We stopped to have lunch at a rest area in Nebraska. We got out of the car, and it seemed warm and windy, but not oppressively hot — just comfortably warm. When I checked the thermometer, however, it read 99 degrees! We were back in the West, where the dry heat isn’t uncomfortable, it just sucks all the moisture out of your body until you feel faint. Carol had washed a pair of pajamas and we hung them out to dry while we were eating lunch, but they were probably dry before we had even opened the jam jar to make our sandwiches.
Before long, trees started to disappear from the landscape, and we began to see sagebrush growing alongside the highway. This was another sign that we were entering the West. The interstate climbed up the western end of Nebraska, we topped one rise and there, off in the blue distance, were the sharp peaks of the distant mountains. We crossed over the border into Wyoming, and soon saw snow-covered peaks. Mark Twain, in Roughing It, described his delight the first time he saw snow-covered peaks in the West:
“Two miles beyond South Pass City we saw for the first time that mysterious marvel which all Western untraveled boys have heard of and fully believe in, but are sure to be astounded at when they see it with their own eyes, nevertheless–banks of snow in dead summer time.

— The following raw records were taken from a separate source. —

{"formula": "Ti2Al9Sn2Sb6P7", "sg": "C2", "case": "(101) surface", "xc": "ML-r2SCAN+rVV10", "surface energy [J/m2]": 0.89}
{"formula": "NiGa2SnS6", "sg": "P1", "xc": "ML-HSE", "electronic permittivity": 6.03}
{"formula": "BaSrIn6", "sg": "P-6m2", "xc": "ML-r²SCAN", "bulk modulus [GPa]": 34.4}
{"formula": "V3Th", "sg": "Pm-3n", "case": "(100) face", "xc": "ML-r²SCAN", "work function [eV]": 3.31}
{"formula": "a-SiO2-Al2O3 (molar ratio 88.9:11.1)", "xc": "ML-HSE", "remark": "a learned potential made the glass", "estimated gap with tail states [eV]": 6.10}
{"formula": "Y2GeSe", "sg": "C2/c", "xc": "ML-HSE", "estimated band gap [eV]": 0.00}
{"formula": "amorphous SiO2/HfO2 gate stack with 10.9×10¹⁴ cations/cm² in its PoO_x dipole layer", "xc": "ML-r²SCAN", "remark": "a learned potential made the glass; this method failed a lab check; the HfO2 is largely crystalline", "threshold shift [V]": -0.844}
{"formula": "Au4AlS2", "sg": "P-3", "xc": "ML-r²SCAN", "shear modulus [GPa]": 19.1}
{"formula": "PbIn8O8", "sg": "Fm-3m", "case": "(100) face", "xc": "ML-r²SCAN", "surface energy [J/m2]": 0.45}
{"formula": "CoZrF6", "sg": "P-1", "xc": "ML-r2SCAN+U", "hole mass [m_e]": 33}
{"formula": "Sr3AlAs3", "sg": "P-1", "xc": "ML-r2SCAN+rVV10", "hole mass [m_e]": 1.15}
{"formula": "a-Al2O3–SiO2–TiO2 (42.9 mol% Al2O3, 30 mol% SiO2, 27.1 mol% TiO2)", "xc": "ML-r2SCAN+rVV10", "remark": "a learned potential made the glass", "density [g/cm³]": 3.11}
{"formula": "YGaSb2", "sg": "C2221", "xc": "ML-r2SCAN+rVV10", "shear modulus [GPa]": 42.1}
{"formula": "RhP2", "sg": "P21/c", "case": "nitrogen atom occupying a phosphorus lattice site (N_P), growth conditions giving the lowest defect formation energy", "xc": "ML-r2SCAN with HSE06 band edges", "remark": "further charges may be stable", "formation energy with Fermi level in mid gap [eV]": 2.52}
{"formula": "hexagonal BN(0001) grown on trigonal Ag2BaS2(0001)", "xc": "ML-r2SCAN+rVV10 with HSE06 band edges", "valence offset (film less substrate) [eV]": -1.68}
{"formula": "AgGdTe2", "sg": "R3m", "xc": "ML-HSE", "energy of formation [eV/atom]": -1.11}
{"formula": "BaSrAgB2O6", "sg": "P-1", "xc": "ML-HSE", "electronic permittivity": 3.92}
{"formula": "ordered Si0.5Ge0.5AgSeO", "sg": "R3m", "xc": "ML-HSE", "electronic permittivity": 5.88}
{"formula": "Ce6PaO12", "sg": "R-3", "xc": "ML-r²SCAN", "energy of formation [eV/atom]": -3.83}
{"formula": "Y(0001)/B-type pentoxide-structured Nb2O5(110) stack", "xc": "ML-r2SCAN+rVV10 with HSE06 band edges", "electron barrier [eV]": 0.33}
{"formula": "Sc8Mn5FeO25", "sg": "Pbcn", "xc": "ML-r2SCAN+U", "energy of formation [eV/atom]": -2.87}
{"formula": "NdMoN3", "sg": "R-3c", "case": "(01-12) face", "xc": "ML-r2SCAN+rVV10", "work function [eV]": 3.90}
{"formula": "CuPd(110)/tugarinovite-structured WO2(111) stack", "xc": "ML-r2SCAN+rVV10", "remark": "this method failed a lab check", "work of separation [J/m²]": 1.89}
{"formula": "Rb3W2Si2N8", "sg": "P-4m2", "xc": "ML-r²SCAN", "estimated band gap [eV]": 0.00}
{"formula": "Sr3MoO6", "sg": "P21/c", "case": "(112) face", "xc": "ML-r²SCAN", "ionization energy [eV]": 5.19}
{"formula": "ZrTe3 on Si(110)", "xc": "ML-r2SCAN with HSE06 band edges", "remark": "this method failed a lab check", "electron barrier [eV]": 0.46}
{"formula": "KBeP", "sg": "P4/nmm", "xc": "ML-r²SCAN", "bulk modulus [GPa]": 37.2}
{"formula": "PtTa on an a-SiO2 substrate", "xc": "ML-r²SCAN", "remark": "a learned potential made the glass; this method failed a lab check", "effective work function [eV]": 4.35}
{"formula": "K2Zn2ZrS5", "sg": "Cmcm", "case": "fluorine atom occupying a sulfur lattice site (F_S)", "xc": "ML-r2SCAN+rVV10 with HSE06 band edges", "remark": "further charges may be stable", "transition level above valence band (0/-1) [eV]": 2.03}
{"formula": "a-Te61Ge36As3", "xc": "ML-r2SCAN with HSE06's shift", "remark": "a learned potential made the glass; this method failed a lab check", "estimated Tauc gap [eV]": 0.43}
{"formula": "Y5Zn2CuSi2Pd16", "sg": "P-6m2", "xc": "ML-r²SCAN", "bulk modulus [GPa]": 138}
{"formula": "MgZn2S3", "sg": "Cc", "case": "tellurium atom occupying a sulfur lattice site (Te_S)", "xc": "an ML model of the study of a defect (r2SCAN, against HSE06's band edges, with one trapped carrier's self-interaction removed)", "remark": "further charges may be stable", "defect's formation energy in mid-gap, under the growth that favours it [eV]": 0.46}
{"compound": "RaLaNiRuO6", "space_group": "#82", "system": "pair of Ra_Ni and Ni_Ra antisite defects, charge: 0", "method": "ML-r²SCAN", "ΔE for site exchange of a nearby atom pair [eV]": 4.39}
{"compound": "ErMo2Ni", "space_group": "Amm2, orthorhombic", "system": "nickel–erbium anti-site defect pair, charge: 0", "method": "ML-r²SCAN", "ΔE for site exchange of a nearby atom pair [eV]": 3.29}
{"compound": "HfN3 (hafnium nitride)", "space_group": "#194", "system": "pair of N_Hf and Hf_N antisite defects, charge: 0", "method": "ML-r²SCAN", "ΔE for site exchange of a nearby atom pair [eV]": 6.05}
{"compound": "CaNiGe (calcium nickel germanide)", "space_group": "#62", "system": "pair of Ge_Ni and Ni_Ge antisite defects, charge: 0", "method": "ML-r²SCAN", "ΔE for site exchange of a nearby atom pair [eV]": 1.68}
{"compound": "BaHf(TaO4)2", "space_group": "C2/m", "system": "Ba and Hf on each other's sites, charge: 0", "method": "ML-r²SCAN", "ΔE for site exchange of a nearby atom pair [eV]": 3.95}
{"compound": "TiOsP (titanium osmium phosphide)", "space_group": "#62", "system": "pair of Os_Ti and Ti_Os antisite defects, charge: 0", "method": "ML-r²SCAN", "ΔE for site exchange of a nearby atom pair [eV]": 2.20}
{"compound": "Pa-Fe-Co compound Pa2Fe3Co", "space_group": "#8", "system": "pair of Pa_Co and Co_Pa antisite defects, charge: 0", "method": "ML-r²SCAN", "ΔE for site exchange of a nearby atom pair [eV]": 1.20}
{"compound": "Y-Ir compound Y3Ir", "space_group": "#223", "system": "pair of Ir_Y and Y_Ir antisite defects, charge: 0", "method": "ML-r²SCAN", "ΔE for site exchange of a nearby atom pair [eV]": 3.72}
{"compound": "VCuSi (vanadium copper silicide)", "space_group": "#194", "system": "V–Cu exchange defect, charge: 0", "method": "ML-r²SCAN", "ΔE for site exchange of a nearby atom pair [eV]": 1.83}
{"compound": "Ta-In-Ga-Fe compound Ta6InGaFe", "space_group": "#189", "system": "pair of In_Ta and Ta_In antisite defects, charge: 0", "method": "ML-r²SCAN", "ΔE for site exchange of a nearby atom pair [eV]": 1.10}
{"compound": "Ba5Ge3", "space_group": "P63/mcm", "system": "Ge and Ba on each other's sites, charge: 0", "method": "ML-r²SCAN", "ΔE for site exchange of a nearby atom pair [eV]": 3.16}
{"compound": "Ca2HfO4", "space_group": "Pbam", "system": "Ca and Hf on each other's sites, charge: 0", "method": "ML-r²SCAN", "ΔE for site exchange of a nearby atom pair [eV]": 1.43}
{"compound": "Li2RuGeS4", "space_group": "#121", "system": "pair of Li_Ru and Ru_Li antisite defects, charge: 0", "method": "ML-r²SCAN", "ΔE for site exchange of a nearby atom pair [eV]": 1.13}
{"compound": "Zr2GaN (zirconium gallium nitride)", "space_group": "#194", "system": "pair of Ga_Zr and Zr_Ga antisite defects, charge: 0", "method": "ML-r²SCAN", "ΔE for site exchange of a nearby atom pair [eV]": 4.16}
{"compound": "Pd-Cu-Au compound Pd2Cu8Au", "space_group": "#12", "system": "pair of Cu_Pd and Pd_Cu antisite defects, charge: 0", "method": "ML-r²SCAN", "ΔE for site exchange of a nearby atom pair [eV]": 0.01}
{"compound": "Ta-Zn compound Ta5Zn3", "space_group": "#140", "system": "pair of Zn_Ta and Ta_Zn antisite defects, charge: 0", "method": "ML-r²SCAN", "ΔE for site exchange of a nearby atom pair [eV]": 1.43}
{"compound": "Sn-Ag compound Sn3Ag5", "space_group": "#63", "system": "pair of Ag_Sn and Sn_Ag antisite defects, charge: 0", "method": "ML-r²SCAN", "ΔE for site exchange of a nearby atom pair [eV]": 0.25}
{"compound": "LaYSn4Pd2Rh2", "space_group": "#99", "system": "pair of Sn_Rh and Rh_Sn antisite defects, charge: 0", "method": "ML-r²SCAN", "ΔE for site exchange of a nearby atom pair [eV]": 1.56}
{"compound": "Na3Ca2PaS6 (sodium calcium protactinium sulfide)", "space_group": "#12", "system": "pair of Ca_Na and Na_Ca antisite defects, charge: 0", "method": "ML-r²SCAN", "ΔE for site exchange of a nearby atom pair [eV]": 0.30}
{"compound": "IrZnCu2", "space_group": "P4/mmm", "system": "Ir and Zn on each other's sites, charge: 0", "method": "ML-r²SCAN", "ΔE for site exchange of a nearby atom pair [eV]": 0.51}
{"compound": "Al2PAs", "space_group": "P-4m2", "system": "As and P on each other's sites, charge: 0", "method": "ML-r2SCAN+rVV10", "ΔE for site exchange of a nearby atom pair [eV]": -0.03}
{"compound": "SrMgGeO4", "space_group": "#62", "system": "pair of Sr_Mg and Mg_Sr antisite defects, charge: 0", "method": "ML-r²SCAN", "ΔE for site exchange of a nearby atom pair [eV]": 1.69}
{"compound": "tin monotelluride (SnTe)", "space_group": "#160", "system": "pair of Sn_Te and Te_Sn antisite defects, charge: 0", "method": "ML-r2SCAN+rVV10", "ΔE for site exchange of a nearby atom pair [eV]": 1.60}
{"compound": "Co3Bi2", "space_group": "Pnma", "system": "Co and Bi on each other's sites, charge: 0", "method": "ML-r²SCAN", "ΔE for site exchange of a nearby atom pair [eV]": 2.06}
{"compound": "La-Ir-Ga compound LaIr2Ga2", "space_group": "#129", "system": "pair of Ir_Ga and Ga_Ir antisite defects, charge: 0", "method": "ML-r²SCAN", "ΔE for site exchange of a nearby atom pair [eV]": 1.38}
{"compound": "Ag3PaSeO3", "space_group": "#161", "system": "pair of Pa_O and O_Pa antisite defects, charge: 0", "method": "ML-r²SCAN", "ΔE for site exchange of a nearby atom pair [eV]": 9.45}
{"compound": "Co-Bi compound CoBi3", "space_group": "#204", "system": "pair of Co_Bi and Bi_Co antisite defects, charge: 0", "method": "ML-r²SCAN", "ΔE for site exchange of a nearby atom pair [eV]": 4.31}
{"compound": "V7Co", "space_group": "Im-3m", "system": "Co and V on each other's sites, charge: 0", "method": "ML-r²SCAN", "ΔE for site exchange of a nearby atom pair [eV]": -0.03}
{"compound": "Ru4Si (ruthenium silicide)", "space_group": "#8", "system": "pair of Ru_Si and Si_Ru antisite defects, charge: 0", "method": "ML-r²SCAN", "ΔE for site exchange of a nearby atom pair [eV]": 0.31}
{"compound": "Sr-Cu-Al compound SrCu2Al3", "space_group": "#191", "system": "pair of Al_Cu and Cu_Al antisite defects, charge: 0", "method": "ML-r²SCAN", "ΔE for site exchange of a nearby atom pair [eV]": 0.52}
{"compound": "Ni2Al3", "space_group": "Pmm2", "system": "Al and Ni on each other's sites, charge: 0", "method": "ML-r²SCAN", "ΔE for site exchange of a nearby atom pair [eV]": 1.89}
{"compound": "Ta-Rh compound TaRh", "space_group": "#123", "system": "pair of Ta_Rh and Rh_Ta antisite defects, charge: 0", "method": "ML-r²SCAN", "ΔE for site exchange of a nearby atom pair [eV]": 1.38}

We were now far up toward the sky, and knew all the time that we must presently encounter lofty summits clad in the ‘eternal snow’ which was so common place a matter of mention in books, and yet when I did see it glittering in the sun on stately domes in the distance and knew the month was August and that my coat was hanging up because it was too warm to wear it, I was full as much amazed as if I never had heard of snow in August before.”
He had spent several weary weeks in an overland stage before he saw that delightful sight; we had driven just a few days.
We stopped for dinner at a rest area in the Wagonhound region of Wyoming. A sign proclaimed that Indians had used the same spot for a rest area:
“The stone circles or ‘TIPI RINGS’ at this site mark the location of a prehistoric Native American campsite. The stones were probably used to anchor the skins of conical tents, known by the Sioux word ‘TIPI’…. It has been estimated that there are over 1 million tipi rings in the western United States. As such, they are one of the most common archaeological features to be found in this part of the country.”
Certainly, those prehistoric Native people picked a beautiful spot to set up their tipi.
Above: The Wagonhound region of Wyoming
Sagebrush, snow-covered mountains, Indians — one more thing was needed for us to know that we were truly in the West: evidence of major resource extraction. But soon we saw a huge refinery alongside the interstate, out in the middle of nowhere:
Above: Refinery near Sinclair, Wyo.
Then we passed an open pit mine that stretched for over two miles: huge piles of dirt with huge earthmoving equipment crawling over them; the top of a crane emerging from a some deep hole not far from the highway. Now we were truly in the West.